| EXERCISE AIM |
According to the summary on winner-take-all in networked markets, what do the components of a platform include?

| EXTRACT |
━━━━━━
Winner-Take-All in Networked Markets: Summary
By Pooyan Safari
This article is partitioned into three parts which is summarized here. First, different kinds of platform structures are introduced. Then the most important part, which we will use later in order to analyze the Google study case, is dealt with the influencing factors on the so called structures. In the end there is shown a framework so that to analyze the factors mentioned in the previous section. By definition platforms are subset of components and rules employed by users in most of their transactions. Components include hardware, software, and services while the rules are combinations of technical standard, protocols for information exchange, policies, and contracts that govern transactions. We can conclude this paragraph only by looking at the figure below. Recall here in this article we focus on two-sided networks, since they are the most typical platform-mediated network. Two-sided networks, are economic platforms having two distinct user groups that provide each other with network benefits.
There are three different kinds of platform structure, named Multi-Homing, Mono-Homing, Mixed-Mode Homing, and Winner-Take-All (WTA). Here we focus on WTA platform structure in which one platform serves the mature, say saturated, networked market; roughly speaking, over 90% of the relevant networked market. There are different factors influencing platform structures, numbered as: 1. Whether the market is a “natural monopoly”
━━━━━━
| DATA BELOW |
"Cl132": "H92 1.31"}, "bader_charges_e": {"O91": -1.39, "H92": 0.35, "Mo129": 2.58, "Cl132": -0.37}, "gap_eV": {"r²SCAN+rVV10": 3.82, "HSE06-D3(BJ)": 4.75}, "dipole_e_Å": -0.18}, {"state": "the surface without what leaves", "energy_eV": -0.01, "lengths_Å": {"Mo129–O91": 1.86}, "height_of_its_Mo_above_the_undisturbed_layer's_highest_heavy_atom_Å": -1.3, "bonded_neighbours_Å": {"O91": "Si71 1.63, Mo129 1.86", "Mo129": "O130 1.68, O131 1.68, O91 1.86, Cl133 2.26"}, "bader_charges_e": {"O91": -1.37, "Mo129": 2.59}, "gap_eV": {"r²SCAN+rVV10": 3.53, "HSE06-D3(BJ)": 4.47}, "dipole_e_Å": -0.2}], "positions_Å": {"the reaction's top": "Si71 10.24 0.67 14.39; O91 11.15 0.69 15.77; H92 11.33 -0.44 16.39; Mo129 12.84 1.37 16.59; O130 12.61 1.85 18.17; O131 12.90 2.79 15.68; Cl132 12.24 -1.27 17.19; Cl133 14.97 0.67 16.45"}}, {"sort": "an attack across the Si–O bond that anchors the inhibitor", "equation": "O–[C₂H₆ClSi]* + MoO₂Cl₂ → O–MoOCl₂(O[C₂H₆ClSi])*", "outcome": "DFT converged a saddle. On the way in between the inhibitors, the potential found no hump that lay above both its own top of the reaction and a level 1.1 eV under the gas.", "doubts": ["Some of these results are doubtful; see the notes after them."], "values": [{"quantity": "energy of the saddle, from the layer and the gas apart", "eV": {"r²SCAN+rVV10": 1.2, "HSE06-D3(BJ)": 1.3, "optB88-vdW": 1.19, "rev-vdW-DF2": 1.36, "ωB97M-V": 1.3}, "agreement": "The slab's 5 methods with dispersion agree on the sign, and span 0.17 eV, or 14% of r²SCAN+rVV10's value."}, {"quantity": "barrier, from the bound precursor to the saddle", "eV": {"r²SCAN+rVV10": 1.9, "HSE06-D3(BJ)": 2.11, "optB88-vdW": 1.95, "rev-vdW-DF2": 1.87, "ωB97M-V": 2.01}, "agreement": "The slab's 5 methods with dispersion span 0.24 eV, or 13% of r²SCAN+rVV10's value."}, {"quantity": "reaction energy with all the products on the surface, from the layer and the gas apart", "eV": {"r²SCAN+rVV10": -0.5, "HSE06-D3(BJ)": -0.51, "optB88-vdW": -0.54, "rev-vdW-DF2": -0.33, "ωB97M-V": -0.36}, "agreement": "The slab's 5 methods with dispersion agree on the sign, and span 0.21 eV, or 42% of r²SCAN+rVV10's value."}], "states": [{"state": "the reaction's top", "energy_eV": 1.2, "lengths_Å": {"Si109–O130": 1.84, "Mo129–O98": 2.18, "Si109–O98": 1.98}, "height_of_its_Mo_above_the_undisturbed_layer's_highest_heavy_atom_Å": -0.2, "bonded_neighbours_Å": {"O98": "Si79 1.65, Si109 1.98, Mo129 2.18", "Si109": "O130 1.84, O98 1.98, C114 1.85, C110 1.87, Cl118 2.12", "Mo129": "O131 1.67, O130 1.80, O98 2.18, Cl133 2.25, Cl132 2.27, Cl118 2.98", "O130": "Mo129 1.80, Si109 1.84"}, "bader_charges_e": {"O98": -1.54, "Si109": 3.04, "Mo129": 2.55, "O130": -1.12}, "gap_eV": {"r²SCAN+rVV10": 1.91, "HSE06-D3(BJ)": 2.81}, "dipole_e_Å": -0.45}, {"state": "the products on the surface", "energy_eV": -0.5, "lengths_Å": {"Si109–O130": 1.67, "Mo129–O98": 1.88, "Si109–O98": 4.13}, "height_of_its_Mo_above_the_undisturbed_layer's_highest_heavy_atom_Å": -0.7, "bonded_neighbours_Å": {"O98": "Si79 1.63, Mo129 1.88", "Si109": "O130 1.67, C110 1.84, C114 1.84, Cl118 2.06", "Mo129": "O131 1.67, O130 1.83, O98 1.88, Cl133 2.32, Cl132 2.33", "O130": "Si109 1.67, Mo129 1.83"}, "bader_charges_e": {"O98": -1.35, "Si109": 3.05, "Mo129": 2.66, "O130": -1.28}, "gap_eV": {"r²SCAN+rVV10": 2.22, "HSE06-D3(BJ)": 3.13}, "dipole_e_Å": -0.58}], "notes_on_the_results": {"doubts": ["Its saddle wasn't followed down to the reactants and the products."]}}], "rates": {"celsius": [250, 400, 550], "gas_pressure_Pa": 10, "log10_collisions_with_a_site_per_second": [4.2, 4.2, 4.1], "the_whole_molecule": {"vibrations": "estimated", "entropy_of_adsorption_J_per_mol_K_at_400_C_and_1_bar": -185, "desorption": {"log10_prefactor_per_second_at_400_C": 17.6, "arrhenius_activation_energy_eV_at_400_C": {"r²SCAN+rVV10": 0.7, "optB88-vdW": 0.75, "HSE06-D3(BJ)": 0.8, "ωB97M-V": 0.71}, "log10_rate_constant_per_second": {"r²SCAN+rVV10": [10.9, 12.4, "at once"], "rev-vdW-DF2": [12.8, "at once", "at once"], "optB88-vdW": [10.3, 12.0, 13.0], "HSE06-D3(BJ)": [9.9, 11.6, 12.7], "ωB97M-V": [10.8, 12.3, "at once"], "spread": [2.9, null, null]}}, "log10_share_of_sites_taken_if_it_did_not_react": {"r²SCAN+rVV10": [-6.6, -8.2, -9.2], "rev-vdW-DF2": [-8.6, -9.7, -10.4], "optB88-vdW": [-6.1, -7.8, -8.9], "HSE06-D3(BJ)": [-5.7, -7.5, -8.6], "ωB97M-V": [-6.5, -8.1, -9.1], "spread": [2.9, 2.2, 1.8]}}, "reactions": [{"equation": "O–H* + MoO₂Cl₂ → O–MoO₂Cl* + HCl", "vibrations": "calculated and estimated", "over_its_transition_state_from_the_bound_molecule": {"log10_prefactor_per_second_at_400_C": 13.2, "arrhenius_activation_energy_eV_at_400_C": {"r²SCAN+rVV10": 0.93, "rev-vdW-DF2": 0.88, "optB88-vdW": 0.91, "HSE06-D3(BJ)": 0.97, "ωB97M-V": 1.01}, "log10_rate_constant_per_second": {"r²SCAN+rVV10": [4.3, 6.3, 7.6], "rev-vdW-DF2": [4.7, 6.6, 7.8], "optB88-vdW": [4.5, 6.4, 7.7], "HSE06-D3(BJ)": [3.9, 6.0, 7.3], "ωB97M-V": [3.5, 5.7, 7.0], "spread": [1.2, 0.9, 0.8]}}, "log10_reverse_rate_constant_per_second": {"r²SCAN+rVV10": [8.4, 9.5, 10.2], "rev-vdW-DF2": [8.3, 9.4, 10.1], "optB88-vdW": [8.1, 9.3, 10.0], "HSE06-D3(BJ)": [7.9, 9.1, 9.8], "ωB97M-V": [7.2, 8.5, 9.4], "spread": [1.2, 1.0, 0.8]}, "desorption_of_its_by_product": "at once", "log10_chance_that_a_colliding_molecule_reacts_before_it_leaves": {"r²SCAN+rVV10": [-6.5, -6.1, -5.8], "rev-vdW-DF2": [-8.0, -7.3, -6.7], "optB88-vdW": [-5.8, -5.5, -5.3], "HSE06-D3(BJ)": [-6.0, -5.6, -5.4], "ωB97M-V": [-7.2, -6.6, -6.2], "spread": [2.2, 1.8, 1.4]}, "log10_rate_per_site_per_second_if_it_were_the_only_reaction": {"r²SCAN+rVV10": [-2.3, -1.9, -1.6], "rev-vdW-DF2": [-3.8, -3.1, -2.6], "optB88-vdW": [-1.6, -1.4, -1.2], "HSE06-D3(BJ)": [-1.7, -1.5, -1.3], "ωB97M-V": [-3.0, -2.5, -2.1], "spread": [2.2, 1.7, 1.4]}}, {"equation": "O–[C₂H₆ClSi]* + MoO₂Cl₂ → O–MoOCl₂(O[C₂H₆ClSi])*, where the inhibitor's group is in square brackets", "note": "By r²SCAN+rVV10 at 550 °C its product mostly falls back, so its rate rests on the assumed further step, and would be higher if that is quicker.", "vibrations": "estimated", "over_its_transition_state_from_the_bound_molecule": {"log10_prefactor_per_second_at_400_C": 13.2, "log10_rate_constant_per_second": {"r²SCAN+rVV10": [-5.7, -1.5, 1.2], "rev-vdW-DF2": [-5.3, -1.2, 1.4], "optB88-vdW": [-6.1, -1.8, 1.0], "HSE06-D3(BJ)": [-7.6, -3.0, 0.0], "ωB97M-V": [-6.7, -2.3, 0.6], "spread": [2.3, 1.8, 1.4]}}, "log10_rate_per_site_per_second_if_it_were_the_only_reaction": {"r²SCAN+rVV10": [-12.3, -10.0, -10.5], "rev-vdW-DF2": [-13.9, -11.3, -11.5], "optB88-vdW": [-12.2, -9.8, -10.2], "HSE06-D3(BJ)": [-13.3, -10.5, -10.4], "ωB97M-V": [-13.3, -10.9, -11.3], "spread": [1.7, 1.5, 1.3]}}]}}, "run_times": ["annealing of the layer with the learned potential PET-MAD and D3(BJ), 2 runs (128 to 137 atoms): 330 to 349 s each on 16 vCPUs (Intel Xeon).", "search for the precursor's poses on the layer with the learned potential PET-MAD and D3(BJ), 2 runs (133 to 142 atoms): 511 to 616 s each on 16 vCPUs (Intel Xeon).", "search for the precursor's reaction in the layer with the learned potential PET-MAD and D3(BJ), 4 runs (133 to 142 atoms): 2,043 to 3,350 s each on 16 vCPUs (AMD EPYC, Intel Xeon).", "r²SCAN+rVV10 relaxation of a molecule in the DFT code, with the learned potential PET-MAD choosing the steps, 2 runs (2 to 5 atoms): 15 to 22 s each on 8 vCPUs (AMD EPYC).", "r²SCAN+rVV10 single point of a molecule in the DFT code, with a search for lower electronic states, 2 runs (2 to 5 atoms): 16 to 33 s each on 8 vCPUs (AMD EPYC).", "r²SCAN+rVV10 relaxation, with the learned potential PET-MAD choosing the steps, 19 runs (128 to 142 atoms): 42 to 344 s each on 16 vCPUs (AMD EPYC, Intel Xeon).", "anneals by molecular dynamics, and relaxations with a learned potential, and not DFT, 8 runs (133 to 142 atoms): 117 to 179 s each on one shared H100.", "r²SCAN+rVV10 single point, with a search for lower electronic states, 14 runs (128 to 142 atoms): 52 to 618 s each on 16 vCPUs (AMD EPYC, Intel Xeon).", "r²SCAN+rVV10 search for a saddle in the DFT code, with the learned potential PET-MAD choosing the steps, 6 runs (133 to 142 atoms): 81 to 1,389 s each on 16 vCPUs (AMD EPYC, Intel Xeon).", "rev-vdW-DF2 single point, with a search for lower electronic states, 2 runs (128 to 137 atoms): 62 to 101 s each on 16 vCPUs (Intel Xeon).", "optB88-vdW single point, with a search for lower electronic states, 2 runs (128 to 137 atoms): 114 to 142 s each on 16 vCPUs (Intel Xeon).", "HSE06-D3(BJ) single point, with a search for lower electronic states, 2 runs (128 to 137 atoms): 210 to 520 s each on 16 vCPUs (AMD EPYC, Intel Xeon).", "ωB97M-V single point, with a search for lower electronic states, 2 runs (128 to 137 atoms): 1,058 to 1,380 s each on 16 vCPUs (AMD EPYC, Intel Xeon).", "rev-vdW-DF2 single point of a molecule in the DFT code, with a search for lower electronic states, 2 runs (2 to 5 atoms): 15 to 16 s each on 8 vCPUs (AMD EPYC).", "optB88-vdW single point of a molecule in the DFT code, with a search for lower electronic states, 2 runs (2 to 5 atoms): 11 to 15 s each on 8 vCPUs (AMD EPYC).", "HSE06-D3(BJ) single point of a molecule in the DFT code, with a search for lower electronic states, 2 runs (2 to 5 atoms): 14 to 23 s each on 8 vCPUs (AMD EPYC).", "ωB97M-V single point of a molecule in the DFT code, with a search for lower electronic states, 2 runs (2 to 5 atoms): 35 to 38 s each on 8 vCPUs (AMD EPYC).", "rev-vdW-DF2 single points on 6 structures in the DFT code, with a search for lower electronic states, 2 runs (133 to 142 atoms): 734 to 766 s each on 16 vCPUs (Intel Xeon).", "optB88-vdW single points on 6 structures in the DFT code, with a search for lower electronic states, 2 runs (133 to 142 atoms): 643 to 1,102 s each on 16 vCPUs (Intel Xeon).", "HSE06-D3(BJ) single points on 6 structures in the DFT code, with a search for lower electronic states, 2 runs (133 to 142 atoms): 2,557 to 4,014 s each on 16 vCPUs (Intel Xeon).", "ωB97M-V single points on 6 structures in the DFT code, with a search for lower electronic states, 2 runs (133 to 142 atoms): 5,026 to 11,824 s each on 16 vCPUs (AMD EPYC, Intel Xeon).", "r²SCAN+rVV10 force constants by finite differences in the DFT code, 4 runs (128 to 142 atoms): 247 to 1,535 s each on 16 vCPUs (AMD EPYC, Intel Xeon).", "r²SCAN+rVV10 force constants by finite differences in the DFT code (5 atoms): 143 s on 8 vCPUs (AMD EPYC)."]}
━━━━━━
| YOUR SOLUTION |
Hardware, software, and services.